Since Clara was the wee age of about one and a half she has grieved the loss of something. A memory? A sense of something missing? Her birth mother? Her Culture? All of the above and more? I'm not sure I know, I'm not sure she knows. I just know she gets sad sometimes, usually out of no where, sometimes when she's tired, sometimes when she's just thinking, lots of times when we read books with pictures of a mother holding a baby. Which was the case today. She came to me as I was putting laundry in the washer and with her giant brown eyes full of tears, said "I'm sad Momma". The minute she was safe and secure in my arms — the tears fell, open, flowing and agonizing to watch. I asked her what had made her feel sad and she said she had been reading that "pattycake book". Ah-ha, actually the book "I Love You Like Crazy Cakes" which recounts the adoption of a baby girl from China by her mother who was "also missing something". (not one of my favorites in our collection of adoption books)
For some reason, the page which shows the mother rocking and feeding her baby daughter a bottle gets to Clara every time. I have the book stashed in the recesses of her closet but every now and then she digs it out. The old 70's movie version of Charlotte's Web has a scene where Fern holds Wilbur and swings him around singing "There must be something more to us than you and me...", that has a profound affect on Clara as well, eliciting the same sadness and tears. (I love this movie and and the songs, which have lots of positive adoption related messages, while also exploring loss)

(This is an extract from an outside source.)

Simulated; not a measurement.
{"formula": "Y3Co2Ge4", "space_group": "C2/m", "property": "orbital make-up of the electronic states", "method": {"name": "r²SCAN, with Löwdin's projections of the states", "program": "our DFT code", "known_error": "In our tests on 61 crystals, our DFT code and VASP agreed within 0.05 eV on a centre and 1 point on a share nine times in ten, but another choice of orbitals often changes a share by 10 to 60% of itself, and typically moves a centre by 0.1 eV, or by 0.3 for an early metal's d and 0.7 for a metal's p."}, "notes": ["Our DFT code projects the states on free atoms' orbitals, made orthogonal by Löwdin's method, and our own script averages over energy, so counts and shares are approximate.", "A shell's centre is the mean energy of the middle 80% of its filled states, over all its element's atoms, and its marks are the means around their 10% and 90% points. Its count includes its share of the bonds, so a formally empty shell has one too.", "Energies are from the Fermi level, and states are counted down to −12 eV, or −17 for Y 4d, Ge 4s and Ge 4p. A shell may have gaps between its marks, so its centre is a mean and needn't be a level. Weight in a distant band can pull a mark far out, and the centre too.", "Densities of states are of both spins, and are converged to about 5%, except beside narrow peaks and in dips. Those at the Fermi level are averaged over about 0.1 eV, so beside a steep edge they take in its tail.", "The rest of the states lies in shells that aren't named, such as most elements' outer s, or in no orbital, as between the atoms. Most metals' empty p shells aren't projected on, so their neighbours' counts and shares take in part of that weight.", "The d shell of Y is wide enough to take in part of the neighbours' states, so its weight in the filled states and at the Fermi level can be too high.", "The remaining notes are on the crystal's structure and ground state.", "r²SCAN puts the magnetic metals Cr, Fe and Co too low in energy beside many of their compounds, so one that has been made can seem unstable, most of all where that element is among its competing phases.", "r²SCAN can give a metal moments that are too large, or that the real one lacks, and can choose the wrong order."], "values": {"filled_shells": {"Y 4d": {"electrons_per_atom": 2.2, "centre_eV": -2.6, "lower_mark_eV": -8.1, "upper_mark_eV": -0.4}, "Co 3d": {"electrons_per_atom": 7.9, "centre_eV": -2.1, "lower_mark_eV": -3.6, "upper_mark_eV": -0.7}, "Ge 4s": {"electrons_per_atom": 1.4, "centre_eV": -8.99, "lower_mark_eV": -10.6, "upper_mark_eV": -5.1}, "Ge 4p": {"electrons_per_atom": 3.0, "centre_eV": -3.05, "lower_mark_eV": -5.6, "upper_mark_eV": -1.1}}, "states_at_the_fermi_level_per_eV_per_atom": 0.46, "mean_states_per_eV_per_atom_in_ranges_from_the_fermi_level": {"−1.5 to 0 eV": 0.72, "−0.3 to 0 eV": 0.54, "0 to 0.3 eV": 0.44, "0 to 1.5 eV": 0.5}, "shares_at_the_fermi_level_percent": {"Y 4d": 39, "Co 3d": 35, "Ge 4p": 18, "Ge 4s": 2, "the rest": 5}, "states_at_the_fermi_level_per_eV_per_atom_of_its_element": {"Y 4d": 0.54, "Co 3d": 0.74, "Ge 4s": 0.02, "Ge 4p": 0.19}}, "structure": {"cell": {"a": 10.63, "b": 4.159, "c": 8.05, "beta": 107.89}, "sites": [["Y", "2a", 0, 0, 0], ["Y", "4i", 0.3753, 0, 0.3081], ["Co", "4i", 0.3111, 0, 0.6339], ["Ge", "4i", 0.098, 0, 0.4007], ["Ge", "4i", 0.29, 0, 0.9206]], "relaxed_in": "r²SCAN", "starting_structure": "a calculated one from the Materials Project"}, "ground_state": {"method": "r²SCAN", "program": "our DFT code", "energy_above_hull_meV_per_atom": 19, "magnetic_order": "antiferromagnetic"}, "notes_on_the_results": {"notes": ["Within 1.5 eV of the Fermi level the density of states, per eV and atom and averaged over about 0.1 eV, is highest (1.10) at the lower end of that range. Within 1.5 eV of the Fermi level it is lowest (0.39) at the upper end of that range."]}, "run_times": {"this_property": ["Our DFT code, r²SCAN single point with density of states (18 atoms, 175 k-points, 1,053-point k-mesh for the density of states, spin-polarised): 4.5 min on 16 vCPUs (AMD EPYC)."]}}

The grief is real. All adoption experts site babies who are very, very young and are deeply affected by their losses. And I have seen it first hand, which is excruciatingly heartbreaking. At five, we can talk through these feelings in a way that we couldn't at three, or even four, but I know she still doesn't completely grasp what is at the bottom of all these feelings when she looks at me for the answer to her question "Mommy, why am I feeling this way?". I tell her that I'm not sure but I will always be here to listen and talk and hug her tight. "Even when I'm a Momma?" she asks. Absolutely I tell her. And that seems to help.